A dossier written by former British intelligence officer Christopher Steele was circulated to the FBI and media outlets before the 2016 election. Its unproven assertions that Russia had embarrassing information about Trump and some of his campaign's advisers were meant to damage Trump.
The FEC said Clinton and the DNC violated strict rules on describing expenditures of payments funneled to the opposition research firm Fusion GPS through their law firm, the Examiner reported Wednesday.
The FEC, in a memo to the Coolidge Reagan Foundation, which filed a complaint more than three years ago, said it fined Clinton's treasurer $8,000 and the DNC's treasurer $105,000.
"This may well be the first time that Hillary Clinton — one of the most evidently corrupt politicians in American history — has actually been held legally accountable, and I'm proud to have forced the FEC to do their job for once," Dan Backer, who brought the complaint on behalf of the foundation, which focuses on free speech and the First Amendment, told the Examiner.
The DNC and Clinton campaign claimed a combined $1,024,407.97 was paid for legal services, not opposition research, to law firm Perkins Coie for Fusion GPS' information.
The money — $849,407.97 from the DNC and $175,000 from the Clinton campaign — covered Fusion GPS' opposition research on the dossier, which fueled the so-called "Russia hoax."
The Clinton campaign and DNC argued they paid for "legal advice and services" because it was Perkins Coie, not them, that hired Fusion GPS. The FEC, however, said the law was clear and violated.
Clinton has in the past defended her campaign's spending for the information and the work of campaign lawyer Marc Elias, who worked for Fusion GPS, which compiled the dossier.
"Solely for the purpose of settling this matter expeditiously and to avoid further legal costs, respondent[s] does not concede, but will not further contest the commission's finding of probable cause to proceed," the FEC said in its memo.
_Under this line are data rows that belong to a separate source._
Relaxed structures: P4/ncc Sr3SiO5(110) on P63mc ZnO(10-10)

1 cell of Sr3SiO5(110) on 6 of ZnO(10-10), with [1-10] along [1-210]; the film is strained by −0.7% and −3.5% in the plane and +2.0% along its normal. The learned potential PET-MAD placed the film on the substrate, for up to three pairs of terminations. DFT then relaxed up to 6 Å on each side of the interface, with the rest of the substrate held and the rest of the film rigid, and the same atoms of each slab alone.

The interface (176 O, 16 Si, 48 Sr and 96 Zn atoms), relaxed in r2SCAN+rVV10:
336
Lattice="9.6961 0 0 0 10.4037 0 0 0 56" pbc="T T F"
O 1.613 3.217 7.149
O 4.845 3.217 7.149
O 8.077 3.217 7.149
O 1.613 8.418 7.149
O 4.845 8.418 7.149
O 8.077 8.418 7.149
Zn 1.609 5.027 7.473
Zn 4.841 5.027 7.473
Zn 8.073 5.027 7.473
Zn 1.609 10.229 7.473
Zn 4.841 10.229 7.473
Zn 8.073 10.229 7.473
Zn 3.229 2.608 7.951
Zn 6.461 2.608 7.951
Zn 9.693 2.608 7.951
Zn 3.229 7.809 7.951
Zn 6.461 7.809 7.951
Zn 9.693 7.809 7.951
O 3.225 0.644 8.078
O 6.457 0.644 8.078
O 9.689 0.644 8.078
O 3.225 5.846 8.078
O 6.457 5.846 8.078
O 9.689 5.846 8.078
O 3.231 3.235 9.907
O 6.463 3.235 9.907
O 9.695 3.235 9.907
O 3.231 8.436 9.907
O 6.463 8.436 9.907
O 9.695 8.436 9.907
Zn 3.231 5.194 9.98
Zn 6.463 5.194 9.98
Zn 9.695 5.194 9.98
Zn 3.231 10.396 9.98
Zn 6.463 10.396 9.98
Zn 9.695 10.396 9.98
Zn 1.615 2.624 10.825
Zn 4.847 2.624 10.825
Zn 8.079 2.624 10.825
Zn 1.615 7.826 10.825
Zn 4.847 7.826 10.825
Zn 8.079 7.826 10.825
O 1.615 0.644 10.857
O 4.847 0.644 10.857
O 8.079 0.644 10.857
O 1.615 5.846 10.857
O 4.847 5.846 10.857
O 8.079 5.846 10.857
Zn 1.616 0.002 12.711
Zn 4.848 0.002 12.711
Zn 8.08 0.002 12.711
O 1.616 3.228 12.711
O 4.848 3.228 12.711
O 8.08 3.228 12.711
Zn 1.616 5.204 12.711
Zn 4.848 5.204 12.711
Zn 8.08 5.204 12.711
O 1.616 8.43 12.711
O 4.848 8.43 12.711
O 8.08 8.43 12.711
O 0 0.627 13.644
O 3.232 0.627 13.644
O 6.464 0.627 13.644
Zn 0 2.603 13.644
Zn 3.232 2.603 13.644
Zn 6.464 2.603 13.644
O 0 5.829 13.644
O 3.232 5.829 13.644
O 6.464 5.829 13.644
Zn 0 7.805 13.644
Zn 3.232 7.805 13.644
Zn 6.464 7.805 13.644
Zn 0 0.002 15.51
Zn 3.232 0.002 15.51
Zn 6.464 0.002 15.51
O 0 3.228 15.51
O 3.232 3.228 15.51
O 6.464 3.228 15.51
Zn 0 5.204 15.51
Zn 3.232 5.204 15.51
Zn 6.464 5.204 15.51
O 0 8.43 15.51
O 3.232 8.43 15.51
O 6.464 8.43 15.51
O 1.616 0.627 16.443
O 4.848 0.627 16.443
O 8.08 0.627 16.443
Zn 1.616 2.603 16.443
Zn 4.848 2.603 16.443
Zn 8.08 2.603 16.443
O 1.616 5.829 16.443
O 4.848 5.829 16.443
O 8.08 5.829 16.443
Zn 1.616 7.805 16.443
Zn 4.848 7.805 16.443
Zn 8.08 7.805 16.443
Zn 1.616 0.002 18.309
Zn 4.848 0.002 18.309
Zn 8.08 0.002 18.309
O 1.616 3.228 18.309
O 4.848 3.228 18.309
O 8.08 3.228 18.309
Zn 1.616 5.204 18.309
Zn 4.848 5.204 18.309
Zn 8.08 5.204 18.309
O 1.616 8.43 18.309
O 4.848 8.43 18.309
O 8.08 8.43 18.309
O 0 0.627 19.242
O 3.232 0.627 19.242
O 6.464 0.627 19.242
Zn 0 2.603 19.242
Zn 3.232 2.603 19.242
Zn 6.464 2.603 19.242
O 0 5.829 19.242
O 3.232 5.829 19.242
O 6.464 5.829 19.242
Zn 0 7.805 19.242
Zn 3.232 7.805 19.242
Zn 6.464 7.805 19.242
Zn 0 0.002 21.108
Zn 3.232 0.002 21.108
Zn 6.464 0.002 21.108
O 0 3.228 21.108
O 3.232 3.228 21.108
O 6.464 3.228 21.108
Zn 0 5.204 21.108
Zn 3.232 5.204 21.108
Zn 6.464 5.204 21.108
O 0 8.43 21.108
O 3.232 8.43 21.108
O 6.464 8.43 21.108
O 1.616 0.627 22.041
O 4.848 0.627 22.041
O 8.08 0.627 22.041
Zn 1.616 2.603 22.041
Zn 4.848 2.603 22.041
Zn 8.08 2.603 22.041
O 1.616 5.829 22.041
O 4.848 5.829 22.041
O 8.08 5.829 22.041
Zn 1.616 7.805 22.041
Zn 4.848 7.805 22.041
Zn 8.08 7.805 22.041
Zn 1.691 0.017 23.888
Zn 8.005 0.017 23.915
O 1.666 3.245 23.896
O 7.996 3.256 23.858
Zn 1.692 5.218 23.915
Zn 4.842 5.198 23.932
Zn 8.007 5.219 23.888
O 8.032 8.447 23.896
O 1.702 8.458 23.858
Zn 4.855 10.4 23.932
O 4.866 3.205 23.968
O 4.832 8.407 23.968
O 0.01 0.678 24.628
O 9.688 5.88 24.628
Zn 9.659 2.628 24.653
Zn 0.038 7.829 24.654
O 3.255 0.633 24.892
O 6.432 0.585 24.947
Zn 3.223 2.611 24.885
Zn 6.513 2.554 24.895
O 3.265 5.787 24.947
O 6.442 5.835 24.892
Zn 3.184 7.756 24.895
Zn 6.475 7.813 24.886
O 9.518 3.315 26.443
O 0.18 8.516 26.443
Zn 0.06 0.057 26.452
Zn 9.639 5.26 26.453
O 6.593 3.159 26.828
Zn 6.491 5.127 26.767
O 3.105 8.36 26.828
Zn 3.208 10.329 26.767
O 3.166 3.207 26.862
O 6.533 8.409 26.863
Zn 6.456 0.031 26.959
Zn 3.244 5.233 26.959
Zn 4.903 2.469 27.24
Zn 4.796 7.672 27.24
Zn 1.321 2.575 27.362
Zn 8.377 7.777 27.364
O 8.205 0.559 27.498
O 1.494 5.761 27.498
O 1.597 0.628 27.561
O 8.101 5.829 27.563
O 4.752 0.662 27.756
Zn 8.291 2.471 27.846
O 4.947 5.865 27.757
Zn 1.409 7.673 27.846
O 0.281 2.562 29.081
O 9.42 7.763 29.082
Sr 0.125 4.968 29.455
Sr 9.576 10.17 29.454
Sr 2.813 1.598 29.602
Sr 6.882 6.794 29.601
O 7.363 3.875 30.236
O 2.337 9.077 30.234
O 7.416 0.628 30.4
O 2.285 5.831 30.401
O 3.431 3.418 31.182
O 6.27 8.619 31.181
O 1.309 0.736 31.466
Si 2.456 4.692 31.541
O 8.391 5.938 31.466
Si 7.245 9.893 31.54
Sr 5.573 2.178 31.614
Sr 9.082 2.217 31.561
Si 7.259 4.761 31.587
Sr 0.618 7.42 31.56
Sr 4.128 7.38 31.616
Si 2.442 9.963 31.585
O 3.835 0.394 31.738
O 5.865 5.595 31.74
O 0.987 4.029 31.871
O 8.714 9.232 31.871
O 6.799 0.326 32.884
O 7.455 3.767 32.863
O 2.902 5.527 32.886
O 2.247 8.968 32.861
Sr 2.422 2.206 33.362
Sr 7.279 7.408 33.362
O 9.658 1.925 34.043
O 4.857 2.384 34.015
O 0.044 7.127 34.043
O 4.844 7.586 34.016
Sr 9.652 4.667 34.089
Sr 4.919 4.84 34.099
Sr 0.049 9.869 34.089
Sr 4.782 10.042 34.097
Sr 7.269 2.083 34.682
Sr 2.431 7.287 34.682
O 2.66 0.503 35.251
O 2.192 3.791 35.252
O 7.043 5.708 35.254
O 7.509 8.995 35.253
O 5.994 0.52 36.289
O 8.551 3.773 36.291
O 3.703 5.724 36.29
O 1.148 8.976 36.292
Sr 0.643 2.148 36.544
Sr 4.21 2.147 36.544
Si 7.274 4.742 36.545
Si 2.425 4.756 36.544
Sr 5.491 7.349 36.544
Sr 9.058 7.35 36.543
Si 2.428 9.943 36.543
Si 7.273 9.958 36.544
O 8.552 0.521 36.799
O 5.993 3.778 36.797
O 1.145 5.721 36.799
O 3.706 8.976 36.797
O 2.194 0.506 37.832
O 2.66 3.79 37.834
O 7.509 5.707 37.835
O 7.04 8.992 37.834
Sr 7.274 2.148 38.39
Sr 2.427 7.35 38.391
O 4.851 1.887 39.033
O 0.002 2.407 39.033
Sr 4.849 4.67 39.033
Sr 0.003 4.827 39.034
O 4.851 7.09 39.033
O 0.003 7.61 39.034
Sr 4.849 9.872 39.033
Sr 0.004 10.03 39.031
Sr 2.427 2.148 39.674
Sr 7.274 7.35 39.675
O 7.508 0.503 40.229
O 7.04 3.791 40.23
O 2.195 5.708 40.232
O 2.661 8.995 40.231
O 1.146 0.52 41.267
O 3.703 3.773 41.269
O 8.551 5.724 41.268
O 5.996 8.976 41.27
Sr 5.491 2.148 41.521
Sr 9.058 2.147 41.522
Si 2.426 4.742 41.522
Si 7.273 4.756 41.521
Sr 0.643 7.349 41.522
Sr 4.21 7.35 41.521
Si 7.276 9.943 41.52
Si 2.425 9.958 41.522
O 3.704 0.521 41.777
O 1.145 3.778 41.775
O 5.993 5.721 41.777
O 8.554 8.976 41.775
O 7.042 0.506 42.81
O 7.508 3.79 42.812
O 2.661 5.707 42.812
O 2.192 8.992 42.812
Sr 2.426 2.148 43.368
Sr 7.275 7.35 43.368
O 0.007 1.906 44.023
O 4.796 2.355 43.979
Sr 9.689 4.652 43.983
Sr 4.902 4.808 44.019
O 9.692 7.106 44.023
O 4.906 7.556 43.977
Sr 0.009 9.853 43.982
Sr 4.797 10.01 44.016
Sr 7.253 2.104 44.655
Sr 2.446 7.304 44.654
O 2.051 3.878 45.234
O 7.649 9.074 45.232
O 2.533 0.616 45.288
O 7.165 5.809 45.285
O 5.824 0.333 46.2
O 3.876 5.544 46.206
O 8.68 3.853 46.276
O 1.018 9.058 46.272
Sr 0.697 2.112 46.42
O 6.119 3.581 46.402
Sr 9.004 7.313 46.419
O 3.58 8.784 46.382
Si 7.301 4.697 46.463
Si 2.436 4.817 46.522
Sr 5.502 7.37 46.548
Si 2.4 9.899 46.458
Si 7.265 10.016 46.519
Sr 4.202 2.158 46.569
O 8.326 0.833 46.753
O 1.373 6.036 46.756
O 2.633 3.832 47.79
O 7.075 9.03 47.786
O 2.55 0.192 47.911
O 7.156 5.412 47.906
Sr 7.449 2.449 48.342
Sr 2.255 7.662 48.337
Sr 4.791 4.823 48.647
Sr 4.919 9.993 48.66
O 5.372 1.958 48.858
O 4.339 7.193 48.856

The strained slab of P4/ncc Sr3SiO5(110) alone (80 O, 16 Si and 48 Sr atoms), relaxed in r2SCAN+rVV10:
144
Lattice="9.6961 0 0 0 10.4037 0 0 0 33.6" pbc="T T F"
O 0.521 2.275 6.971
O 9.185 7.432 6.979
Sr 0.088 4.668 7.177
Sr 9.627 9.823 7.184
Sr 2.601 1.787 7.501
Sr 7.092 6.965 7.502
O 7.415 4.103 7.91
O 2.287 9.268 7.922
O 7.476 0.438 8.02
O 2.252 5.651 8.027
O 6.235 8.616 9.049
O 3.474 3.419 9.062
Sr 9.054 2.1 9.254
Si 2.428 4.654 9.291
Sr 0.654 7.289 9.289
Si 7.284 9.849 9.285
Sr 5.543 2.159 9.437
Si 7.253 4.768 9.379
Sr 4.157 7.369 9.435
Si 2.448 9.968 9.374
O 1.279 0.692 9.454
O 8.425 5.889 9.485
O 3.839 0.391 9.554
O 0.975 3.949 9.6
O 5.863 5.597 9.565
O 8.734 9.138 9.6
O 7.393 3.632 10.536
O 2.303 8.85 10.549
O 6.895 0.37 10.583
O 2.809 5.582 10.591
Sr 2.398 2.188 11.177
Sr 7.3 7.392 11.18
O 9.65 1.928 11.844
O 4.863 2.359 11.802
Sr 9.616 4.656 11.803
O 4.839 7.566 11.803
Sr 0.083 9.859 11.805
Sr 4.871 4.83 11.865
O 0.056 7.13 11.851
Sr 4.83 10.034 11.864
Sr 7.293 2.079 12.46
Sr 2.413 7.287 12.467
O 2.661 0.496 13.02
O 2.193 3.785 13.02
O 7.043 5.701 13.023
O 7.51 8.988 13.021
O 5.995 0.513 14.057
O 8.552 3.766 14.059
O 3.704 5.717 14.058
O 1.149 8.97 14.06
Sr 0.643 2.142 14.312
Sr 4.211 2.14 14.313
Si 2.426 4.749 14.312
Si 7.275 4.735 14.313
Sr 5.492 7.342 14.312
Sr 9.058 7.343 14.311
Si 2.428 9.937 14.311
Si 7.274 9.951 14.313
O 8.553 0.515 14.567
O 5.994 3.771 14.566
O 1.146 5.714 14.567
O 3.707 8.97 14.565
O 2.195 0.499 15.6
O 2.661 3.784 15.602
O 7.51 5.7 15.603
O 7.041 8.986 15.603
Sr 7.275 2.142 16.158
Sr 2.428 7.343 16.159
O 4.851 1.881 16.801
O 0.003 2.4 16.801
Sr 4.849 4.664 16.801
Sr 0.004 4.821 16.802
O 4.851 7.084 16.802
O 0.004 7.603 16.802
Sr 4.85 9.865 16.802
Sr 0.005 10.023 16.799
Sr 2.428 2.141 17.443
Sr 7.275 7.343 17.443
O 7.509 0.496 17.997
O 7.041 3.785 17.998
O 2.195 5.701 18
O 2.662 8.988 17.999
O 1.147 0.513 19.035
O 3.704 3.766 19.037
O 8.552 5.717 19.036
O 5.997 8.97 19.038
Sr 5.492 2.142 19.29
Sr 9.059 2.14 19.291
Si 2.427 4.735 19.291
Si 7.274 4.749 19.29
Sr 0.644 7.342 19.29
Sr 4.21 7.343 19.289
Si 7.277 9.937 19.289
Si 2.426 9.951 19.291
O 3.705 0.515 19.545
O 1.146 3.771 19.544
O 5.994 5.714 19.545
O 8.555 8.97 19.543
O 7.043 0.499 20.578
O 7.509 3.784 20.58
O 2.662 5.7 20.581
O 2.193 8.986 20.581
Sr 2.427 2.142 21.136
Sr 7.276 7.343 21.137
O 4.797 2.348 21.748
O 4.906 7.549 21.745
O 0.008 1.899 21.791
Sr 9.69 4.645 21.751
Sr 4.903 4.801 21.787
O 9.693 7.099 21.791
Sr 0.01 9.846 21.751
Sr 4.798 10.003 21.785
Sr 7.254 2.098 22.424
Sr 2.446 7.298 22.423
O 2.052 3.871 23.002
O 7.65 9.067 23.001
O 2.534 0.609 23.056
O 7.166 5.803 23.053
O 5.825 0.326 23.968
O 8.681 3.846 24.045
O 3.877 5.537 23.975
O 1.019 9.051 24.04
Sr 0.698 2.105 24.188
O 6.12 3.574 24.171
Si 7.301 4.691 24.232
Sr 9.005 7.306 24.188
O 3.581 8.778 24.15
Si 2.401 9.893 24.226
Sr 4.203 2.151 24.337
Si 2.437 4.81 24.291
Sr 5.503 7.363 24.316
Si 7.266 10.009 24.287
O 8.327 0.827 24.521
O 1.374 6.029 24.524
O 2.633 3.826 25.559
O 7.076 9.024 25.554
O 2.551 0.185 25.68
O 7.157 5.405 25.675
Sr 7.45 2.442 26.111
Sr 2.256 7.655 26.105
Sr 4.792 4.816 26.416
Sr 4.92 9.986 26.429
O 5.373 1.951 26.627
O 4.34 7.187 26.624

The interface (176 O, 16 Si, 48 Sr and 96 Zn atoms), relaxed in r2SCAN+rVV10:
336
Lattice="9.6961 0 0 0 10.4037 0 0 0 56" pbc="T T F"
O 1.613 3.217 6.52
O 4.845 3.217 6.52
O 8.077 3.217 6.52
O 1.613 8.418 6.52
O 4.845 8.418 6.52
O 8.077 8.418 6.52
Zn 1.609 5.027 6.843
Zn 4.841 5.027 6.843
Zn 8.073 5.027 6.843
Zn 1.609 10.229 6.843
Zn 4.841 10.229 6.843
Zn 8.073 10.229 6.843
Zn 3.229 2.608 7.321
Zn 6.461 2.608 7.321
Zn 9.693 2.608 7.321
Zn 3.229 7.809 7.321
Zn 6.461 7.809 7.321
Zn 9.693 7.809 7.321
O 3.225 0.644 7.448
O 6.457 0.644 7.448
O 9.689 0.644 7.448
O 3.225 5.846 7.448
O 6.457 5.846 7.448
O 9.689 5.846 7.448
O 3.231 3.235 9.278
O 6.463 3.235 9.278
O 9.695 3.235 9.278
O 3.231 8.436 9.278
O 6.463 8.436 9.278
O 9.695 8.436 9.278
Zn 3.231 5.194 9.351
Zn 6.463 5.194 9.351
Zn 9.695 5.194 9.351
Zn 3.231 10.396 9.351
Zn 6.463 10.396 9.351
Zn 9.695 10.396 9.351
O 1.615 0.644 10.227
O 4.847 0.644 10.227
O 8.079 0.644 10.227
Zn 1.615 2.624 10.195
Zn 4.847 2.624 10.195
Zn 8.079 2.624 10.195
O 1.615 5.846 10.227
O 4.847 5.846 10.227
O 8.079 5.846 10.227
Zn 1.615 7.826 10.195
Zn 4.847 7.826 10.195
Zn 8.079 7.826 10.195
Zn 1.616 0.002 12.081
Zn 4.848 0.002 12.081
Zn 8.08 0.002 12.081
O 1.616 3.228 12.081
O 4.848 3.228 12.081
O 8.08 3.228 12.081
Zn 1.616 5.204 12.081
Zn 4.848 5.204 12.081
Zn 8.08 5.204 12.081
O 1.616 8.43 12.081
O 4.848 8.43 12.081
O 8.08 8.43 12.081
O 0 0.627 13.014
O 3.232 0.627 13.014
O 6.464 0.627 13.014
Zn 0 2.603 13.014
Zn 3.232 2.603 13.014
Zn 6.464 2.603 13.014
O 0 5.829 13.014
O 3.232 5.829 13.014
O 6.464 5.829 13.014
Zn 0 7.805 13.014
Zn 3.232 7.805 13.014
Zn 6.464 7.805 13.014
Zn 0 0.002 14.88
Zn 3.232 0.002 14.88
Zn 6.464 0.002 14.88
O 0 3.228 14.88
O 3.232 3.228 14.88
O 6.464 3.228 14.88
Zn 0 5.204 14.88
Zn 3.232 5.204 14.88
Zn 6.464 5.204 14.88
O 0 8.43 14.88
O 3.232 8.43 14.88
O 6.464 8.43 14.88
O 1.616 0.627 15.813
O 4.848 0.627 15.813
O 8.08 0.627 15.813
Zn 1.616 2.603 15.813
Zn 4.848 2.603 15.813
Zn 8.08 2.603 15.813
O 1.616 5.829 15.813
O 4.848 5.829 15.813
O 8.08 5.829 15.813
Zn 1.616 7.805 15.813
Zn 4.848 7.805 15.813
Zn 8.08 7.805 15.813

News of the fine came less than a week after Trump sued Clinton and several other Democrats, alleging that they tried to rig the election by tying his campaign to Russia.
"Hillary Clinton and her cronies willfully engaged in the greatest political fraud in history — destroying our nation's faith in the electoral process, and it's high time they were held accountable," Backer told the Examiner. "I hope this is only the beginning."
Igor Danchenko, the primary researcher of the dossier, was arrested in November as part of special counsel John Durham's investigation. Danchenko was charged with "five counts of making false statements to the FBI."
Danchenko provided information to Steele, who compiled the accusations about Trump in a series of reports.
Durham in December told a federal court that, as part of his criminal probe into the origins of the Trump-Russia investigation, he was examining members of Clinton's 2016 presidential campaign.
In February, Durham alleged that indicted former Clinton campaign lawyer Michael Sussmann shared data purported to show rare Russian-made phones being used near the Trump White House as part of an alleged scheme to tie Trump to Russia.